What is the Cost of Calling array.length

Question

While updating for loops to for-each loops in our application, I came across a lot of these "patterns":

for (int i = 0, n = a.length; i < n; i++) {
    ...
}

instead of

for (int i = 0; i < a.length; i++) {
    ...
}

I can see that you gain performance for collections because you don't need to call the size() method with each loop. But with arrays??

So the question arose: is array.length more expensive than a regular variable?

Answer 1

It might be ever-so-slightly faster to store it in a variable. But I would be extremely surprised if a profiler pointed to it as being a problem.

At the bytecode level, getting the length of an array is done with the arraylength bytecode. I don't know if it is slower than an iload bytecode, but there shouldn't be enough difference to notice.

Answer 2

No, a call to array.length is O(1) or constant time operation.

Since the .length is(acts like) a public final member of array, it is no slower to access than a local variable. (It is very different from a call to a method like size())

A modern compiler is likely to optimize the call to .length right out anyway.

Answer 3

I doubt there is any significant difference whatsoever, and even if there was, I would bet it's probably optimized away during compilation. You're wasting your time when you try to micro-optimize things like that. Make the code readable and correct first, then if you have a performance problem, use a profiler, then worry about choosing better data structures/algorithms if appropriate, then worry about optimizing the parts your profiler highlights.

• Work instruction:
Use the thread on the cost of calling array.length to answer these questions.
1. What was the asker doing in their application when they came across many of these "patterns"?
2. According to Answer 1, which bytecode is used to get the length of an array?
3. According to Answer 3, what should the code be made first?

• Dataset excerpt:
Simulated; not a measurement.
{"formula": "Na3Ca2YbBiSb2", "space_group": "Amm2", "property": "refractive index and optical absorption", "method": {"name": "r²SCAN+rVV10 by independent particles, moved to HSE06's gap, without excitons, local fields, phonons or spin–orbit coupling", "program": "dft"}, "notes": ["The remaining notes are on the crystal's structure and ground state.", "r²SCAN binds trivalent Yb too weakly, by about 0.6 eV for each Yb atom beyond its usual error, and divalent YbCl₂ by 0.4, in our tests against measurement.", "r²SCAN puts ytterbium's filled 4f states too high, so the real gap may be much wider than r²SCAN's.", "With spin–orbit coupling a gap in r²SCAN+rVV10 is usually too narrow, so it needn't be nearer the real one than the gap without."], "caution": "Some of these results are doubtful; see the notes after them.", "values": {"refractive_index_at_589_nm": null, "onset_of_direct_absorption_at_1_per_μm_eV": null}, "structure": {"cell": {"a": 4.686, "b": 13.768, "c": 7.995}, "sites": [["Na", "2a", 0, 0, 0], ["Na", "4d", 0, 0.1237, 0.3665], ["Ca", "4e", 0.5, 0.2104, 0.0331], ["Yb", "2b", 0.5, 0, 0.6614], ["Bi", "2b", 0.5, 0, 0.2476], ["Sb", "4d", 0, 0.1648, 0.7429]], "relaxed_in": "r²SCAN+rVV10", "starting_structure": "a calculated one from the Open Quantum Materials Database"}, "ground_state": {"method": "r²SCAN+rVV10", "program": "dft", "energy_above_hull_meV_per_atom": 28, "magnetic_order": "none"}, "notes_on_the_results": {"notes": ["The unshifted direct gap is under 0.15 eV. The dipoles grow as one over that gap, and a shift doesn't shrink them, so the absorption near the edge can be far too high. So none of the figures in these notes is given as a value.", "Optical spectrum by independent particles, in the DFT code with r²SCAN+rVV10, without excitons, local fields, phonons or spin–orbit coupling. Every transition is moved up by 0.97 eV, which makes the least direct gap 1.10 eV, as in HSE06. That is also its band gap.", "The transition across r²SCAN+rVV10's least direct gap, at Γ, is weak: its Kane energy 2|p|²/m is 0.18 eV, as a mean over polarisations (0.54 along a, 0.01 along b and 0.00 along c). That is summed over the 2 transitions within about 0.03 eV of the lowest. The first one at that point whose mean Kane energy is 1 eV or more lies 1.45 eV higher.", "Averaged over polarisations, absorption reaches 1 per μm (10⁴ cm⁻¹) at 1.10 eV, which is at the band gap of 1.10 eV, and 10 per μm at 2.00 eV. At 589 nm (2.10 eV) it is 7.7 per μm.", "Some polarisation reaches 1 per μm at 1.10 eV, and at 1.32 eV all of them do, a spread of 0.22 eV. By axis, it is first reached at 1.10 eV along a, 1.32 eV along b and 1.20 eV along c.", "Up to 8 eV, the mean ε₂, smoothed by 0.1 eV, has peaks of 2.5 at 2.0 eV and 18 at 4.1 eV.", "With the ions held, the mean permittivity is 8.73 in the static limit, for a long-wave index of 2.96 and a birefringence of 0.131. At 589 nm the mean refractive index is 2.87 (2.93 along a, 2.85 along b and 2.84 along c), with a birefringence of 0.083. That photon's energy lies above the direct gap, so the index there is the real part of a complex one, and can change fast with the wavelength. The mean index rises by 0.1671 from 656 to 486 nm, for an Abbe number of 11.2, which doesn't count, since the crystal absorbs at or near those wavelengths.", "Sunlight (AM1.5G) offers 44.3 mA/cm² above the band gap of 1.10 eV, of which a film 500 nm thick on a mirror, with no reflection at its front, absorbs 43.9. With only the radiative loss of a perfect absorber with that gap, the film's efficiency would be 32.6%.", "The shift exceeds the gap that it corrects, so the strength of the absorption near the edge is uncertain. With Bi, spin–orbit coupling could lower the edge by anything from almost nothing to about 1.2 eV, and no value from this spectrum is corrected for that. If p, d or f levels of Bi and Sb form a band edge, spin–orbit coupling mixes them, which can brighten a weak or forbidden transition, though not one that parity forbids, and can shrink the spread between polarisations. r²SCAN+rVV10 misplaces the f levels of Yb, so the transitions from or to them are unreliable.", "The remaining notes are on the crystal's structure and ground state.", "Spin–orbit coupling takes the ground state's density of states at the Fermi level from 0.00 to 4.17 per eV per atom."], "on_the_method": {"known_error": "Our tests don't cover a spectrum that fails its checks."}}, "run_times": {"this_property": ["HSE06 single point with band energies (9 atoms, 60 k-points, bands at 4 k-points): 4.0 min on 16 vCPUs (Intel Xeon).", "r²SCAN+rVV10 single point with independent-particle optics (9 atoms, 120 k-points, 60-point k-mesh for the optics, 120 bands, k·p interpolation between the k-points): 2.0 min on 4 vCPUs (Intel Xeon).", "r²SCAN+rVV10 single point with independent-particle optics (9 atoms, 120 k-points, 1 k-point for the optics, 28 empty bands): 1.7 min on 4 vCPUs (Intel Xeon).", "Together these used 79 vCPU-minutes."]}}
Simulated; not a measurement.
{"formula": "BaCl2", "space_group": "P-62m", "property": "relaxed structure and formation energy", "method": {"name": "r²SCAN+rVV10", "program": "our DFT code"}, "notes": ["A learned potential took the relaxation's first steps, and DFT finished it. No distortion of lower symmetry was looked for, except any that an order of spins or orbitals brings, so the crystal may be unstable against one.", "The hull is built from a list of measured and predicted phases of these elements, in the same method. Most of those were relaxed by a learned potential and then loosely by DFT, which in a few left the potential's cell as it was.", "A label such as Ba1 counts that element's sites, in the structure's order.", "The formation energy is relative to bcc Ba and Cl₂ molecules.", "The gap of a halide in r²SCAN+rVV10 is typically 25 to 35% too narrow, by our tests."], "structure": {"cell": {"a": 8.052, "c": 4.613}, "sites": [["Ba", "1a", 0, 0, 0], ["Ba", "2d", "1/3", "2/3", 0.5], ["Cl", "3f", 0.4109, 0, 0], ["Cl", "3g", 0.7439, 0, 0.5]], "relaxed_in": "r²SCAN+rVV10", "before_relaxation": {"source": "a calculated one from the Materials Project", "space_group": "P-62m", "cell": {"a": 8.149, "c": 4.675}, "sites": [["Ba", "1a", 0, 0, 0], ["Ba", "2d", "1/3", "2/3", 0.5], ["Cl", "3f", 0.4101, 0, 0], ["Cl", "3g", 0.7437, 0, 0.5]]}}, "values": {"formation_energy_eV_per_atom": -3.028, "energy_above_hull_meV_per_atom": 0, "cohesive_energy_eV_per_atom": 4.64, "band_gap_eV": 5.0, "gap_is_direct": true, "least_direct_gap_eV": 5.0, "density_g_per_cm3": 4.0, "volume_Å3_per_atom": 28.78, "magnetic_order": "none", "dimensions_of_bonding": 3, "is_polar": false, "nearest_neighbours_Å": {"Ba–Cl": 3.04}, "neighbours": {"Ba1": "9 Cl (6 at 3.09 and 3 at 3.31 Å) [BaCl₉ tricapped trigonal prism]", "Ba2": "9 Cl (3 at 3.04 and 6 at 3.35 Å) [BaCl₉ tricapped trigonal prism]", "Cl1": "5 Ba (1 at 3.31 and 4 at 3.35 Å)", "Cl2": "4 Ba (2 at 3.04 and 2 at 3.09 Å)"}, "lowest_mixture_of_other_formulas": [{"formula": "Cl2", "space_group": "Cmce", "share_of_atoms": 0.667, "formation_energy_eV_per_atom": -0.207, "structure_is_from": "the Materials Project"}, {"formula": "Ba", "share_of_atoms": 0.333}], "energy_above_that_mixture_meV_per_atom": -2890}, "measured": ["Measured on BaCl2 (Pnma): cohesive energy 4.429 eV per atom (298 K, enthalpy of atomisation at 298.15 K).", "Measured on BaCl2 (Pnma): cohesive energy 312.1 kcal/mol (298 K).", "Measured on BaCl2 (Pnma): cohesive energy 4.416 eV per atom (experimental atomization energy per formula unit).", "Measured on BaCl2 (Pnma): density 3.86 g/cm³ (anhydrous).", "Measured on BaCl2 (Pnma): density 3.9 g/cm³ (298 K).", "Measured on BaCl2 (α, monoclinic): density 3.856 g/cm³ (297 K).", "Measured on BaCl2 (Pnma): formation enthalpy -858.5 kJ/mol, or -2.966 eV/atom (298 K, experimental value from the JANAF tables).", "Measured on BaCl2 (Pnma): formation enthalpy -858.5 kJ/mol (298 K, experimental value from the JANAF tables).", "Measured on BaCl2 (Fm-3m): volume 32.95 Å³/atom (diffraction)."], "repeats": [{"of": "relaxation and ground state", "report": ["VASP relaxed BaCl₂ again in r²SCAN+rVV10, from our DFT code's structure but with its own starting spins, with VASP's own PAW files and energies of the elements. Our DFT code's values are in brackets.", "It has space group P-62m, with a = 8.054 Å (8.052 Å), c = 4.614 Å (4.613 Å).", "Formation energy: −3.021 eV per atom (−3.028).", "Volume: 28.80 Å³ per atom (28.78).", "Gap: 5.00 eV (5.00)."], "run_times": {"this_calculation": ["The learned potential PET-OMat, finite-difference Hessian to precondition DFT's relaxation (9 atoms): 8 s on 4 vCPUs (Intel Xeon)."]}}], "notes_on_the_results": {"notes": ["Through its 9 Cl, Ba1 shares faces with 2 Ba, and edges with 12 Ba. Through its 9 Cl, Ba2 shares faces with 5 Ba, edges with 6 Ba, and corners with 6 Ba.", "Another structure of this formula, a measured one (COD 1528836) in space group Pnma, lies 2 meV per atom below the crystal, which counts as a tie, and has nearly the same volume.", "The relaxed crystal is itself among the listed phases, one from the Materials Project, and the Materials Project or the COD lists a sample in its space group.", "No moments survive from a start with parallel spins.", "The band gap is direct, at Γ."], "on_the_method": {"known_error": "On compounds with a large volume per atom in our tests, it missed measured formation enthalpies by 0.06 eV per atom and volumes by 1.7% on average. Its competing phases and elements may have used any of our builds. Put on one zero, their energies agreed within 0.13 meV per atom in nine of ten, but about one magnetic run in fifty ended in another state."}}, "run_times": {"relaxation_and_ground_state": ["Our DFT code, r²SCAN+rVV10 single point, 2 runs (9 atoms): 10 s (45 k-points, spin-polarised) and 10 s (200 k-points) on 4 vCPUs (AMD EPYC).", "Our DFT code, r²SCAN+rVV10 relaxation (9 atoms, 45 k-points, 5 steps): 10 s on 4 vCPUs (AMD EPYC).", "Our DFT code, r²SCAN+rVV10 single point with band energies, 2 runs (9 atoms, 45 k-points): 6 s (bands at 3 k-points) and 18 s (bands at 49 k-points) on 4 vCPUs (AMD EPYC).", "Together these used 3.6 vCPU-minutes."]}}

• Your solution:
1. The asker was updating for loops to for-each loops.
2. The arraylength bytecode is used.
3. The code should be made readable and correct first.